The marketers of weight-loss supplements containing green coffee bean extract agreed to forfeit assets totaling $9.2 million and to a ban on advertising or selling weight-loss supplements using negative option sales plans to settle the Federal Trade Commission's charges of deceptive advertising. They also agreed to cease making unsupported health claims about other products.

According to the agency, Health Formulas LLC, 42 related entities, and two individuals controlling the operation touted their weight-loss supplements with claims such as "Burn fat without diet or exercise" and "Extreme weight loss!" despite lacking support for the claims. The marketing campaign included Internet, print, radio, and television ads as well as telemarketing.
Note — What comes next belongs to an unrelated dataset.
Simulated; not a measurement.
{"material": "amorphous SiO₂/largely crystalline HfO₂ with an oxide layer of 75% Zr and 25% Sr", "family": "dipole layers between amorphous silica and largely crystalline hafnia", "design": {"dopant": "Sr", "codopant": "Zr", "share": 75}, "added_cations_1e14_per_cm2": {"Sr": 1.81, "Zr": 5.44}, "method": "Learned potentials made this structure. NEP89 quenched the two films, and PET-MAD relaxed them, and then, with every mass set to 25 u, melted the middle of the stack at 5000 K, held it at 3200 K for 4.5 ps, cooled it to 1400 K in 9 ps and then to 100 K, and relaxed it. r²SCAN at 500 eV (PAW, Γ point, dipole correction) then relaxed it for up to 12 steps, towards 0.12 eV/Å. Atoms tagged 0 stayed where the potentials put them, and those tagged 2 moved as one body. The undoped stacks' and crystalline oxides' values were calculated beforehand in the DFT code, with the same PAW files. A threshold shift is the vacuum step of a blank, which is the same stack with a layer of HfO₂, less this stack's.", "check_against_measurements": "This method missed its check: for six elements, differences between mean shifts were 0.32 V off, where 0.25 was allowed and predicting no change gives 0.44. That supports a large change's direction, and not its size. The other quantities are unchecked. Measured with Sr alone, in other stacks: the most negative of five caps of unknown dose (Kirsch et al., Applied Physics Letters, 2008), whose shifts were 0.25 to 0.6 V in size (Sivasubramani et al., VLSI Symposium 2007). No measured shift was compared for Zr.", "limits": "There is no silicon channel, gate metal or fixed charge, and the layer was put at the interface by hand. The potentials have no explicit long-range electrostatics. PET-MAD's energies favour large dipoles more than r²SCAN's do, so it probably exaggerates differences between layers. The slab's free faces can set its gap. The melt's height is fixed by an assumed volume for each oxide, which the added thickness mostly repeats.", "note": "This is one small glass. Its step scatters from glass to glass by 0.6 to 1.2 V, depending on the layer, so only the mean of many is a prediction. A state's shares are as the DFT code divides it among the atoms, and another division would give other shares.", "zero_of_the_shifts": "The blank only adds HfO₂ to HfO₂, which should shift nothing, yet its vacuum step lies 0.26 ± 0.05 V from that of the stack with no layer, for an unknown cause. So the zero of these shifts is unsure by about that much, and those from the blank were mostly more negative than the measured ones.", "threshold_shift_of_all_cells_V": {"mean": -0.429, "standard_error": 0.064, "cells": 127, "mean_from_the_stack_with_no_layer": -0.161}, "r2SCAN": {"vacuum_step_hafnia_less_silica_eV": -1.19, "slab_gap_eV": 3.729, "highest_filled_state_shares": {"O": 0.95, "Si": 0.01, "Hf": 0.02, "Zr": 0.01, "Sr": 0.0}, "lowest_empty_state_shares": {"O": 0.35, "Si": 0.0, "Hf": 0.15, "Zr": 0.5, "Sr": 0.0}, "threshold_shift_V": -0.706, "largest_force_left_eV_per_angstrom": 0.078, "dopants": {"Sr": {"effective_coordination_number": 5.98, "oxygen_bond_angstrom": 2.542, "share_of_its_oxygens_on_Si": 0.58, "share_of_its_oxygens_on_Hf": 0.58}, "Zr": {"effective_coordination_number": 5.84, "oxygen_bond_angstrom": 2.128, "share_of_its_oxygens_on_Si": 0.33, "share_of_its_oxygens_on_Hf": 0.7}}, "Si_O_Si_bridges": 42, "oxygens_on_one_Si": 12, "O_O_bonds": 0}, "structure_from_the_learned_potentials": {"cell_angstrom": [10.5, 10.5, 29.0], "elements": "O O O O Si Si O Si Si Si Si O O Si O O O O Si O O O Si O O O Si Si O Si Si Si Si O O O O Si O O O Si O Si O O O O Si O O O O O O Si Si O Si O O O O O Si O O O O Si O O Hf O O O O O O O O O O O O O O Hf O Hf O Hf O O Hf O O O O O Hf Hf O Hf O O O O O Hf O Hf Hf Hf O Hf O Hf O Hf O O O O O O Hf Hf Hf O Hf O O O Hf Hf Hf O O O O Hf Hf O Zr O O O O O O Zr O Zr Zr O Zr O O Sr O O Zr O Sr O", "tags": "1110011010111111010010010010010001010111011110111000001101001110101001011121111211222112221122121211212122222221122212121212111222121121211211121111111111111111111111", "positions_angstrom": [[0.657, 5.243, 12.887], [3.284, 5.361, 16.743], [2.89, 0.353, 18.021], [1.158, 9.436, 7.217], [10.282, 9.322, 8.023], [7.845, 7.16, 11.796], [3.525, 1.236, 12.535], [3.871, 9.848, 6.531], [1.7, 4.046, 12.501], [7.702, 5.45, 6.483], [3.46, 0.405, 9.264], [4.818, 6.226, 11.508], [1.2, 6.365, 10.595], [9.173, 3.761, 16.42], [6.229, 3.474, 12.096], [9.105, 3.259, 12.42], [6.388, 6.367, 6.283], [7.969, 10.337, 13.87], [8.786, 3.986, 8.876], [4.925, 8.612, 6.361], [10.218, 4.622, 9.234], [4.45, 1.598, 8.853], [5.206, 7.167, 7.044], [8.198, 0.877, 11.381], [5.641, 7.363, 8.609], [8.546, 9.056, 5.443], [4.401, 5.641, 13.039], [4.771, 2.083, 7.339], [7.656, 3.997, 5.748], [1.183, 4.935, 9.817], [1.164, 9.407, 5.605], [3.706, 4.853, 7.939], [9.131, 0.048, 5.846], [4.852, 5.001, 9.16], [3.899, 6.18, 7.004], [8.048, 3.314, 10.119], [9.299, 10.493, 7.476], [8.871, 2.336, 11.128], [5.886, 0.35, 12.271], [7.454, 6.419, 13.192], [9.624, 7.906, 7.563], [7.485, 10.342, 12.346], [3.224, 4.514, 12.806], [4.339, 10.367, 12.037], [1.94, 0.094, 14.34], [0.422, 7.996, 5.197], [1.99, 0.995, 9.513], [7.103, 6.463, 10.515], [5.563, 6.268, 9.952], [3.931, 3.467, 7.108], [6.352, 2.299, 7.207], [4.395, 0.877, 6.296], [0.125, 0.099, 5.14], [2.744, 9.601, 5.346], [0.392, 0.564, 18.126], [0.656, 0.56, 10.314], [9.46, 7.758, 5.927], [3.964, 9.141, 12.932], [7.792, 2.586, 6.554], [8.871, 6.288, 5.707], [9.442, 6.996, 11.645], [4.043, 2.719, 15.119], [7.426, 8.765, 11.881], [8.246, 1.367, 5.564], [1.902, 1.074, 13.072], [8.867, 2.793, 7.765], [10.192, 1.848, 10.305], [2.251, 5.004, 8.638], [7.91, 5.144, 8.088], [0.477, 6.656, 12.032], [3.472, 9.816, 8.119], [0.048, 9.704, 9.6], [4.917, 4.258, 16.31], [2.761, 7.604, 18.272], [1.266, 9.401, 23.858], [5.32, 2.342, 19.976], [0.198, 7.802, 17.875], [5.458, 9.478, 20.042], [2.072, 4.272, 18.718], [6.508, 5.903, 23.86], [2.861, 9.393, 20.152], [8.003, 0.79, 18.212], [1.58, 7.651, 22.041], [9.323, 9.406, 23.808], [9.32, 5.91, 23.815], [0.138, 9.35, 19.987], [8.119, 2.476, 20.195], [5.36, 0.654, 23.429], [4.11, 4.161, 21.848], [7.952, 5.907, 22.338], [3.955, 9.153, 15.774], [4.185, 7.815, 19.754], [4.11, 0.654, 21.843], [6.836, 4.156, 22.045], [4.05, 7.282, 16.566], [6.835, 0.655, 22.044], [3.614, 5.91, 20.171], [4.066, 5.913, 23.806], [8.244, 5.876, 20.277], [7.131, 2.472, 14.204], [5.364, 4.155, 23.432], [4.264, 0.585, 19.714], [6.834, 7.655, 22.047], [3.974, 4.013, 19.566], [1.583, 0.654, 22.04], [9.362, 0.655, 21.854], [9.322, 2.405, 23.809], [6.509, 9.405, 23.86], [1.581, 4.157, 22.035], [2.698, 9.403, 22.324], [4.067, 9.406, 23.798], [9.47, 0.693, 19.661], [1.431, 9.313, 18.513], [0.118, 0.653, 23.435], [9.362, 4.157, 21.855], [5.36, 7.654, 23.433], [2.798, 2.19, 20.133], [0.118, 4.154, 23.436], [8.409, 3.887, 17.933], [0.116, 7.652, 23.439], [8.02, 7.724, 18.316], [1.264, 5.9, 23.859], [8.162, 9.502, 20.143], [1.265, 2.407, 23.852], [7.236, 9.494, 16.354], [6.268, 2.488, 16.594], [6.748, 2.512, 18.578], [2.701, 5.905, 22.327], [7.95, 9.405, 22.337], [4.068, 2.406, 23.797], [9.397, 4.269, 19.76], [6.509, 2.405, 23.856], [5.299, 7.948, 18.079], [8.389, 4.643, 15.292], [7.952, 2.405, 22.335], [9.436, 7.581, 19.655], [2.699, 2.406, 22.322], [5.558, 4.33, 18.342], [0.083, 2.556, 19.635], [9.363, 7.652, 21.854], [0.12, 5.826, 19.353], [7.614, 4.24, 13.334], [6.88, 9.386, 18.433], [4.11, 7.653, 21.845], [1.357, 5.935, 17.577], [5.54, 0.639, 14.863], [1.103, 0.315, 11.867], [1.93, 7.371, 15.829], [5.71, 6.204, 16.123], [9.203, 2.197, 16.033], [4.041, 10.09, 10.512], [5.254, 2.426, 13.468], [5.388, 4.678, 14.037], [7.569, 0.968, 15.637], [1.709, 2.248, 18.408], [3.652, 2.703, 17.569], [2.429, 8.5, 14.253], [5.493, 0.577, 18.028], [1.446, 2.62, 13.255], [5.926, 8.682, 14.318], [1.6, 3.798, 10.9], [1.147, 7.834, 12.872], [4.286, 1.013, 16.38], [3.949, 6.864, 14.025], [8.065, 6.906, 16.159], [0.096, 4.546, 16.729]]}, "structure_after_r2SCAN": {"cell_angstrom": [10.5, 10.5, 29.0], "elements": "O O O O Si Si O Si Si Si Si O O Si O O O O Si O O O Si O O O Si Si O Si Si Si Si O O O O Si O O O Si O Si O O O O Si O O O O O O Si Si O Si O O O O O Si O O O O Si O O Hf O O O O O O O O O O O O O O Hf O Hf O Hf O O Hf O O O O O Hf Hf O Hf O O O O O Hf O Hf Hf Hf O Hf O Hf O Hf O O O O O O Hf Hf Hf O Hf O O O Hf Hf Hf O O O O Hf Hf O Zr O O O O O O Zr O Zr Zr O Zr O O Sr O O Zr O Sr O", "tags": "1110011010111111010010010010010001010111011110111000001101001110101001011121111211222112221122121211212122222221122212121212111222121121211211121111111111111111111111", "positions_angstrom": [[0.51, 5.241, 12.835], [2.973, 5.181, 16.643], [2.474, 0.096, 17.856], [1.158, 9.436, 7.217], [10.282, 9.322, 8.023], [7.768, 7.121, 11.777], [3.424, 1.201, 12.452], [3.871, 9.848, 6.531], [1.563, 4.048, 12.465], [7.702, 5.45, 6.483], [3.447, 0.409, 9.257], [4.731, 6.241, 11.472], [1.163, 6.362, 10.57], [8.85, 3.606, 16.363], [6.123, 3.37, 11.996], [9.012, 3.168, 12.441], [6.388, 6.367, 6.283], [7.829, 10.26, 13.857], [8.786, 3.986, 8.876], [4.925, 8.612, 6.361], [10.209, 4.641, 9.182], [4.45, 1.598, 8.853], [5.206, 7.167, 7.044], [8.097, 0.825, 11.355], [5.641, 7.363, 8.609], [8.546, 9.056, 5.443], [4.28, 5.612, 12.979], [4.771, 2.083, 7.339], [7.656, 3.997, 5.748], [1.158, 4.936, 9.79], [1.164, 9.407, 5.605], [3.706, 4.853, 7.939], [9.131, 0.048, 5.846], [4.843, 4.987, 9.149], [3.899, 6.18, 7.004], [8.053, 3.312, 10.119], [9.299, 10.493, 7.476], [8.806, 2.273, 11.125], [5.782, 0.28, 12.256], [7.386, 6.379, 13.174], [9.624, 7.906, 7.563], [7.382, 10.291, 12.326], [3.07, 4.549, 12.738], [4.24, 10.318, 11.998], [1.96, 0.205, 14.423], [0.422, 7.996, 5.197], [1.979, 0.976, 9.57], [7.04, 6.393, 10.514], [5.516, 6.262, 9.938], [3.931, 3.467, 7.108], [6.352, 2.299, 7.207], [4.395, 0.877, 6.296], [0.125, 0.099, 5.14], [2.744, 9.601, 5.346], [-0.019, 0.288, 17.974], [0.634, 0.519, 10.349], [9.46, 7.758, 5.927], [3.802, 9.102, 12.872], [7.792, 2.586, 6.554], [8.871, 6.288, 5.707], [9.351, 6.974, 11.564], [3.838, 2.62, 14.966], [7.323, 8.716, 11.838], [8.246, 1.367, 5.564], [1.844, 1.1, 13.08], [8.867, 2.793, 7.765], [10.142, 1.782, 10.333], [2.251, 5.004, 8.638], [7.91, 5.144, 8.088], [0.378, 6.649, 11.969], [3.472, 9.816, 8.119], [0.048, 9.674, 9.608], [4.658, 4.089, 16.241], [2.4, 7.385, 18.117], [0.848, 9.143, 23.709], [4.912, 2.078, 19.85], [-0.182, 7.505, 17.713], [5.053, 9.255, 19.907], [1.674, 3.982, 18.58], [6.091, 5.645, 23.712], [2.453, 9.139, 19.997], [7.62, 0.595, 18.053], [1.163, 7.393, 21.892], [8.906, 9.148, 23.66], [8.902, 5.652, 23.667], [-0.266, 9.086, 19.829], [7.74, 2.234, 20.064], [4.943, 0.395, 23.281], [3.693, 3.902, 21.699], [7.535, 5.648, 22.19], [3.758, 9.027, 15.699], [3.79, 7.571, 19.616], [3.693, 0.395, 21.694], [6.419, 3.897, 21.896], [3.77, 7.083, 16.415], [6.418, 0.396, 21.896], [3.152, 5.662, 20.013], [3.649, 5.655, 23.657], [7.87, 5.617, 20.127], [6.96, 2.37, 14.138], [4.947, 3.897, 23.284], [3.864, 0.339, 19.538], [6.417, 7.397, 21.899], [3.553, 3.75, 19.451], [1.166, 0.395, 21.892], [8.945, 0.397, 21.706], [8.905, 2.146, 23.661], [6.092, 9.147, 23.712], [1.164, 3.899, 21.887], [2.281, 9.144, 22.176], [3.65, 9.148, 23.649], [9.074, 0.448, 19.51], [1.034, 9.05, 18.355], [-0.3, 0.395, 23.287], [8.944, 3.899, 21.707], [4.943, 7.396, 23.285], [2.387, 1.922, 19.981], [-0.299, 3.896, 23.288], [8.073, 3.71, 17.852], [-0.302, 7.394, 23.29], [7.636, 7.492, 18.19], [0.847, 5.642, 23.71], [7.751, 9.28, 19.993], [0.848, 2.149, 23.703], [6.971, 9.288, 16.248], [6.03, 2.407, 16.505], [6.367, 2.317, 18.493], [2.284, 5.646, 22.179], [7.533, 9.147, 22.188], [3.65, 2.147, 23.648], [9.083, 4.036, 19.644], [6.092, 2.146, 23.708], [4.938, 7.718, 17.975], [8.1, 4.509, 15.238], [7.535, 2.146, 22.187], [9.043, 7.322, 19.523], [2.282, 2.148, 22.174], [5.162, 4.107, 18.293], [-0.298, 2.286, 19.478], [8.946, 7.394, 21.706], [-0.19, 5.609, 19.32], [7.462, 4.147, 13.266], [6.487, 9.153, 18.293], [3.692, 7.395, 21.696], [1.067, 5.689, 17.541], [5.321, 0.514, 14.802], [1.035, 0.271, 11.926], [1.694, 7.338, 15.656], [5.439, 5.99, 16.075], [8.947, 2.048, 15.988], [4.03, 10.044, 10.467], [5.132, 2.356, 13.382], [5.262, 4.614, 13.907], [7.291, 0.828, 15.63], [1.316, 1.958, 18.234], [3.272, 2.434, 17.416], [2.258, 8.506, 14.194], [5.097, 0.359, 17.836], [1.343, 2.628, 13.232], [5.759, 8.578, 14.232], [1.5, 3.776, 10.869], [0.997, 7.86, 12.794], [3.871, 0.794, 16.168], [3.811, 6.817, 13.989], [7.942, 6.802, 16.016], [-0.238, 4.405, 16.65]]}, "run_times": ["melt and quench of 2 cells with the learned potential PET-MAD, 64 runs (166 atoms): 2,000 to 5,212 s each on 4 vCPUs (AMD EPYC, Intel Xeon).", "r²SCAN relaxation, 128 runs (166 atoms): 101 to 847 s each on 16 vCPUs (AMD EPYC, Intel Xeon).", "HSE06 single point, 4 runs (166 atoms): 490 to 643 s each on 16 vCPUs (AMD EPYC)."]}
diffusion coefficient and an atom's volume, on a terrace with no steps or thermal expansion. Neither δD nor the activation energy is given where it forms for under 0.15 eV, since the face would then not stay as it was cut. Rates are from classical harmonic transition-state theory, with the forms in equilibrium with each other, and are poor for barriers under about 0.15 eV. All methods use r²SCAN's vibrations of all the free atoms. Diffusion is that of a walk on the listed hops, with the limiting hop's prefactor for the minor ones. Its count of parallel paths can be threefold off. The temperatures stand for a working chip, an accelerated test and the hottest step in making its wiring, at zero pressure. The current's force isn't calculated here. Lengths are in Å, volumes in Å³, charges in e and moments in μB. Bader charges are rough, and are left out where the program found their basins unstable.", "search": {"about": "The potential tried the extra atom's hops, alone and in exchange with a neighbour. The defect could have at most two further misplaced atoms or empty sites, within about 5 Å, and no deeper than 1.6 Å. That width left out its displaced neighbours. A second search, from another seed, went on from the first. That found nothing lower by over 0.03 eV, and the counts here are the first's. It sought no saddle over 7 eV. r²SCAN screened the likely hops by single points, and refined the lowest routes by climbing-image elastic bands.", "on the potential": {"forms": 7, "elastic bands": 53}, "in r²SCAN": {"single points": 9, "relaxations": 5, "elastic bands": 5}}, "effective formation energy of its lowest form, eV": {"r²SCAN": -0.01, "PBEsol": 0.01, "RPBE": 0.0, "spread": "0.02 eV"}, "supercell": [[10.8941, -6.5063, 0.0], [10.8941, 6.5063, 0.0], [0.0, 0.0, 24.0]], "top layers of the clean face, in r²SCAN": {"Si": {"mean Bader charge": -1.19}, "Ti": {"mean Bader charge": 1.24}}, "forms, with energies over each method's lowest": [{"form": 1, "energy, eV": {"r²SCAN": 0.0, "PBEsol": 0.0, "RPBE": 0.0}, "in r²SCAN": {"parts": [{"part": "Si adatom", "height over the top": 0.83, "straight beneath": "Ti, 4.5 down", "neighbours": {"Si": "1 at 2.26, 1 at 2.49", "Ti": "2 at 2.90, 2 at 2.91"}, "Bader charge": -0.32}], "structure": {"elements, in order": "Si18Ti18Si31Ti30", "positions": [[13.6176, -2.967, 6.5819], [2.7235, 0.2862, 7.6323], [11.8019, -0.2862, 9.0767], [6.3549, 3.5393, 6.5819], [6.3549, 0.2862, 7.6323], [15.4333, -0.2862, 9.0767], [9.9863, 3.5393, 6.5819], [9.9863, 0.2862, 7.6323], [19.0647, -0.2862, 9.0767], [13.6176, 3.5393, 6.5819], [13.6176, 0.2862, 7.6323], [0.9078, -0.2862, 9.0767], [6.3549, -2.967, 6.5819], [17.249, 0.2862, 7.6323], [4.5392, -0.2862, 9.0767], [9.9863, -2.967, 6.5819], [20.8804, 0.2862, 7.6323], [8.1706, -0.2862, 9.0767], [11.8019, -1.1445, 6.5], [11.8019, -4.3977, 7.7143], [13.6176, -2.1087, 8.9948], [15.4333, -1.1445, 6.5], [4.5392, 2.1086, 7.7143], [17.249, -2.1087, 8.9948], [19.0647, -1.1445, 6.5], [8.1706, 2.1086, 7.7143], [9.9863, 4.3976, 8.9948], [11.8019, 5.3618, 6.5], [11.8019, 2.1086, 7.7143], [13.6176, 4.3976, 8.9948], [4.5392, -1.1445, 6.5], [15.4333, 2.1086, 7.7143], [6.3549, -2.1087, 8.9948], [8.1706, -1.1445, 6.5], [8.1706, -4.3977, 7.7143], [9.9863, -2.1087, 8.9948], [11.8019, -3.5496, 10.132], [13.6216, -2.9645, 11.583], [2.7119, 0.2747, 12.6537], [11.8019, -3.3785, 15.3009], [15.4278, -3.5453, 10.1185], [6.3572, 3.5224, 11.5552], [6.339, 0.2597, 12.6451], [15.4644, -0.2918, 14.2015], [15.4533, -3.4499, 15.1441], [8.1661, 2.9638, 10.1115], [9.9842, 3.5243, 11.5532], [9.9178, 0.2771, 12.5791], [19.0895, -0.2786, 14.2232], [8.2213, 2.9564, 15.1553], [11.8018, 2.968, 10.1076], [13.6195, 3.5243, 11.553], [13.6861, 0.2774, 12.5794], [0.9076, -0.2603, 14.2346], [11.8014, 2.9596, 15.1264], [15.4377, 2.9638, 10.1115], [6.3525, -2.9839, 11.5552], [17.2645, 0.26, 12.6451], [4.5137, -0.2788, 14.2235], [15.382, 2.9567, 15.1554], [8.1761, -3.5452, 10.1185], [9.9823, -2.9643, 11.5831], [20.8916, 0.2748, 12.6535], [8.1392, -0.2921, 14.2015], [8.1503, -3.4497, 15.1442], [11.8024, -0.9778, 15.9706], [11.8017, -0.2304, 13.835], [2.7231, 1.1395, 10.1994], [11.8021, -1.1579, 11.4562], [11.802, -4.3684, 12.7466], [13.6112, -2.0895, 14.0027], [2.7206, 1.3988, 15.0478], [6.3481, 1.141, 10.1948], [15.4646, -1.1657, 11.5123], [4.5398, 2.082, 12.6822], [17.2987, -2.1727, 13.959], [6.3383, 1.3436, 15.0464], [9.9837, 1.153, 10.1684], [19.0762, -1.1588, 11.533], [8.1512, 2.0913, 12.6706], [10.0001, 4.3246, 13.9617], [10.0543, 1.1796, 15.0856], [13.62, 1.153, 10.1685], [11.8018, 5.3502, 11.5359], [11.8019, 2.0837, 12.6461], [13.603, 4.3244, 13.9617], [13.549, 1.1801, 15.0859], [17.2557, 1.141, 10.1947], [4.5273, -1.1589, 11.533], [15.4525, 2.0917, 12.6706], [6.3047, -2.1727, 13.959], [17.2652, 1.344, 15.0465], [9.9866, -5.3667, 10.1993], [8.1392, -1.1657, 11.5123], [8.1698, -4.4241, 12.6823], [9.9926, -2.0897, 14.0029], [9.9887, -5.1077, 15.0477]]}}}, {"form": 2, "energy, eV": {"r²SCAN": 0.65, "PBEsol": 0.65, "RPBE": 0.52}, "in r²SCAN": {"parts": [{"part": "Si adatom", "height over the top": 1.4, "straight beneath": "Si, 5.0 down", "neighbours": {"Si": "2 at 2.34", "Ti": "1 at 2.64, 1 at 2.71"}}]}}, {"form": 3, "energy, eV": {"r²SCAN": 0.84, "PBEsol": 0.89, "RPBE": 0.72}, "in r²SCAN": {"parts": [{"part": "Si adatom", "height over the top": 1.38, "straight beneath": "no atom", "neighbours": {"Si": "1 at 2.49, 1 at 2.53", "Ti": "2 at 2.51"}}]}}, {"form": 4, "energy, eV": {"r²SCAN": 1.1, "PBEsol": 0.98, "RPBE": 0.94}, "in r²SCAN": {"parts": [{"part": "Si adatom", "height over the top": 0.84, "straight beneath": "no atom", "neighbours": {"Ti": "2 at 2.48", "Si": "2 at 2.55"}}]}}], "hops, with energies likewise": [{"hop": 1, "from form": 3, "to form": 1, "moves": ["Si goes 1.91 Å"], "saddle, eV": {"r²SCAN": 0.87, "PBEsol": 0.91, "RPBE": 0.77}}, {"hop": 2, "from form": 4, "to form": 1, "moves": ["Si goes 1.82 Å"], "saddle, eV": {"r²SCAN": 1.12, "PBEsol": 0.97, "RPBE": 0.96}}, {"hop": 3, "from form": 2, "to form": 1, "moves": ["Si goes 2.78 Å"], "saddle, eV": {"r²SCAN": 1.16, "PBEsol": 1.03, "RPBE": 1.0}}, {"hop": 4, "from form": 2, "to form": 3, "moves": ["Si goes 3.21 Å"], "saddle, eV": {"r²SCAN": 1.71, "PBEsol": 1.77, "RPBE": 1.5}}], "directions": {"along [010]": {"the hops in one period of r²SCAN's route, each in some orientation and sense": [2, 2], "limiting hop": {"r²SCAN": 2, "PBEsol": 2, "RPBE": 2}, "migration barrier, eV": {"r²SCAN": 1.12, "PBEsol": 0.97, "RPBE": 0.96, "spread": "0.16 eV, or 16% of their mean size"}, "rates": {"r²SCAN unstable mode, i THz": 3.4, "r²SCAN Vineyard prefactor from form 1, in the fixed cell, THz": 16.0, "log10 of the passages over one such saddle each way, per second, over the number of defects in the lowest form": {"100 °C": {"r²SCAN": -1.9, "PBEsol": 0.1, "RPBE": 0.3,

Consumers were deceived into sharing their personal information by the defendants' "free trial" or discount programs that featured undisclosed costs, the FTC alleged, and were then enrolled—often without their consent—in a negative option program. Those who tried to cancel their membership were often unable to stop the automatic charges, the agency said, in part due to the defendants' failure to disclose material facts about the refund and cancellation policies.

"The defendants made misleading claims about their products, locked people into recurring charges, and debited bank accounts without permission," Jessica Rich, Director of the FTC's Bureau of Consumer Protection, said in a statement. "As a result of their outrageous behavior, they're now banned from using continuity programs or selling weight-loss products, and they've surrendered millions of dollars."

For the alleged violations of the Federal Trade Commission Act, the Restore Online Shoppers' Confidence Act, the Telemarketing Sales Rule, and the Electronic Funds Transfer Act, the defendants will surrender more than $9 million in assets (including a Ferrari). The remainder of the $105 million judgment will be suspended.

The final consent order further prohibits the defendants from a host of illegal activity, including a ban on negative options and weight-loss marketing. They are also forbidden from misrepresenting evidence used to support product claims and from committing telemarketing violations. The Health Formulas defendants must clearly disclose all material transaction terms and conditions during any sale, as well as information on cancellation and refund policies. Substantiation is required for any claims made about the health benefits or efficacy of any food, drug, or dietary supplement.

To read the complaint and court order in FTC v. Health Formulas, click here.

Why it matters: Enforcement actions against the marketers of green coffee bean extract weight-loss products continue to keep the agency busy, following prior actions against an entity that relied on fake news sites to promote its product and an advertiser that claimed its supplement would allow consumers to lose 17 pounds and 16 percent of their body fat in 12 weeks without diet or exercise.